I had this problem where I need to dedup a dataframe using a column, but there is a timestamp column for all the entries. If two entries have the same data, but different timestamp, I would want ot keep only the one with the latest timestamp. After this dedup there shouldn’t any dups in the dedup column.
Obviously unique wouldn’t work due to timestamp and other columns. This is how i solved it with DataFrames.jl
using DataFrames
data=DataFrame(dedup = rand(1:8, 1000), timestamp = rand(1:8, 1000), othervals = rand(1000))
using Chain
@chain data begin
groupby(:dedup)
combine(subdf -> begin
sort(subdf, :timestamp, rev=true)[1, :] # could've used partialsort but this is easier to read
end)
end
which I thought was a very nice and readable way to do it.
How do you guys do it? Any examples from other languages? I think data.table nor dplyr is as nice.
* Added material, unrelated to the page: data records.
Simulation summary

[r2SCAN+rVV10] CdCsDySe₃ (space group Cmcm): volume = 30.9 Å³/atom [measured: volume 31.00 Å³/atom (153 K, diffraction)]
[LDA] chalcopyrite copper gallium selenide: lattice constant a = 5.508 Å, lattice constant c = 10.959 Å [measured: a = 5.61 Å (chalcopyrite, 300 K)]
[B3LYP] PbFe12O19 (space group P63/mmc): formation energy = -1.74 eV/atom
[RPBE] C15 GdIr₂: spin moment of Gd = 6.99 μB
[PBEsol] alpha-aluminum oxide: longitudinal speed of sound = 10.6 km/s, transverse speed of sound = 6.22 km/s, Debye temperature = 1002 K [measured: longitudinal speed of sound 10700 m/s, or 10.7 km/s (ceramic, 293 K, 99.8% Al2O3, 0.2% MgO, 96% dense), transverse speed of sound 6.37 km/s (corundum, isotropic polycrystalline average), Debye temperature 1030 K (hexagonal)]
[PBE+D3] γ′-trinickel aluminide (space group Pm3̄m): longitudinal speed of sound = 6.55 km/s, transverse speed of sound = 3.56 km/s, Debye temperature = 523 K [measured: Debye temperature 462 K (from elastic constants, from measured elastic moduli)]
[B3LYP] Ba₂O₁₅P₅Rb (space group Pc): calculated band gap = 7.27 eV
[vdW-DF3-opt2] GaCl3 (space group C2/m): formation energy = -1.24 eV/atom [measured: formation enthalpy -525 kJ/mol (298 K, thermochemical tables)]
[rev-vdW-DF2] DyVO4 (space group I41/amd): lattice constant a = 7.142 Å, lattice constant c = 6.285 Å [measured: a = 7.09, c = 6.27 Å (ZrSiO4 type)]
[HSE06] PRe₂ (space group Pnma): isotropic shear modulus = 215 GPa, isotropic Young's modulus = 532 GPa, isotropic Poisson's ratio = 0.239, elastic constant C11 = 727 GPa, elastic constant C12 = 223 GPa, elastic constant C13 = 216 GPa
[LAK] Li₂SO₄·H₂O (space group P2₁): formation energy = -1.77 eV/atom [measured: formation enthalpy -411.57 kcal/mol for Li2SO4(H2O) (298 K)]
[r2SCAN] KCN (space group Pmmn): isotropic shear modulus = 6.08 GPa, isotropic Young's modulus = 16.4 GPa, isotropic Poisson's ratio = 0.344
[revPBE] YCu (space group Pm-3m): lattice constant a = 3.511 Å [measured: a = 3.477 Å (300 K)]
[optB86b-vdW] Fe2P-type GePt₂: volume = 15.5 Å³/atom
[PBE+D3] honeycomb lithium iridate: volume = 8.9 Å³/atom
[HSE06+D3] bismuthinite (bismuth(III) sulfide) (space group Pnma): elastic constant C33 = 77.8 GPa, elastic constant C44 = 40.3 GPa, elastic constant C66 = 14.9 GPa
[RPBE] BaHgSe₂ (space group Pmc2₁): formation energy = -1.07 eV/atom
[RPBE] CeNaP₂Se₆ (space group P2₁/c): lattice constant a = 13.063 Å, lattice constant b = 7.962 Å, lattice constant c = 12.044 Å, cell angle β = 113.85 degrees
[PBE0] GaY (space group Cmcm): volume = 24.0 Å³/atom [measured: volume 23.79 Å³/atom (diffraction)]
[BEEF-vdW] alpha-titanium aluminum carbide 312 (remark: the same as without the splitting, since it is a metal in BEEF-vdW): highest phonon at Γ with LO-TO splitting = 654 cm⁻¹
[HSE06+D3] Pb (metallic lead) (space group Fm3̄m): lattice constant a = 4.861 Å [measured: a = 4.95 Å (fcc (A1), 293 K, 99.99% purity, X-ray diffraction)]
[vdW-DF2] 2H-SnS2 (space group P-3m1): lattice constant a = 3.832 Å, lattice constant c = 6.063 Å [measured: a = 3.65, c = 5.89 Å (CdI2 type)]
[optB88-vdW] scheelite gadolinium lithium fluoride: isotropic shear modulus = 30.7 GPa, isotropic Young's modulus = 81.8 GPa, isotropic Poisson's ratio = 0.332, elastic constant C11 = 113 GPa, elastic constant C12 = 54.9 GPa, elastic constant C13 = 62.3 GPa
[MS2] O₆RbTe₂Y (space group Pnma): lattice constant a = 13.768 Å, lattice constant b = 6.043 Å, lattice constant c = 8.742 Å [measured: a = 13.728, b = 6.041, c = 8.632 Å (298 K, diffraction, on the paper's own axes)]
[r2SCAN+rVV10] Ba₃NiTa₂O₉ (barium nickel tantalate) (space group P3̄m1): volume = 13.4 Å³/atom [measured: volume 13.53 Å³/atom (diffraction)]
[RPA] CrB-type yttrium monosilicide (space group Cmcm), using the r²SCAN-relaxed structure: cohesive energy = 5.26 eV per atom
[optB88-vdW] InNi₂Ti (space group Fm3̄m): magnetic moment = 0.00 μB/atom
[vdW-DF-cx] alpha-MoO3 (space group Pnma): volume = 12.9 Å³/atom [measured: volume 12.69 Å³/atom (diffraction)]
[HSE06] cubic BaSnO3 (space group Pm-3m): calculated least direct gap = 3.05 eV [measured: smallest direct gap 3.57 eV (cubic perovskite, single crystal, 300 K, STEM-EELS)]
[PBEsol] Ba (barium metal) (space group Im3̄m): longitudinal speed of sound = 2.12 km/s, transverse speed of sound = 1.26 km/s, Debye temperature = 102 K [measured: longitudinal speed of sound 2.16 km/s, transverse speed of sound 1160 m/s, or 1.16 km/s (W type (bcc)), Debye temperature 110.5 K]
[HSE06+D3] CeP₁₂Ru₄ (space group Im3̄): lattice constant a = 7.927 Å [measured: a = 8.038 Å (filled skutterudite)]
[r2SCANh] CuSiO₃·H₂O (space group R3̄): volume = 9.9 Å³/atom [measured: volume 9.92 Å³/atom (diffraction)]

And don’t get me started on pandas or spark… Can’t rule out i am just bad at pandas and spark though
Couldn’t be easier with Base Julia Tables as well (:
using SplitApplyCombine, Tables, DataPipes
tbl = (dedup = rand(1:8, 1000), timestamp = rand(1:8, 1000), othervals = rand(1000)) |> rowtable
# closest to your solution:
@p begin
tbl
group(_.dedup)
map() do subtbl
@p subtbl |> sort(by=_.timestamp) |> last
end
rowtable
end
# write the short lambda inline:
@p begin
tbl
group(_.dedup)
map(sort(_, by=x->x.timestamp) |> last)
rowtable
end
# same without macros, less clear:
map(
subtbl -> sort(subtbl, by=x->x.timestamp)[end],
group(x -> x.dedup, tbl)
) |> rowtable
@p begin
tbl
sort(by=_.timestamp, rev=true)
unique(_.dedup)
end
Its docs say:
Return an array containing only the unique elements of collection itr , as determined by isequal, in the order that the first of each set of equivalent elements originally appears.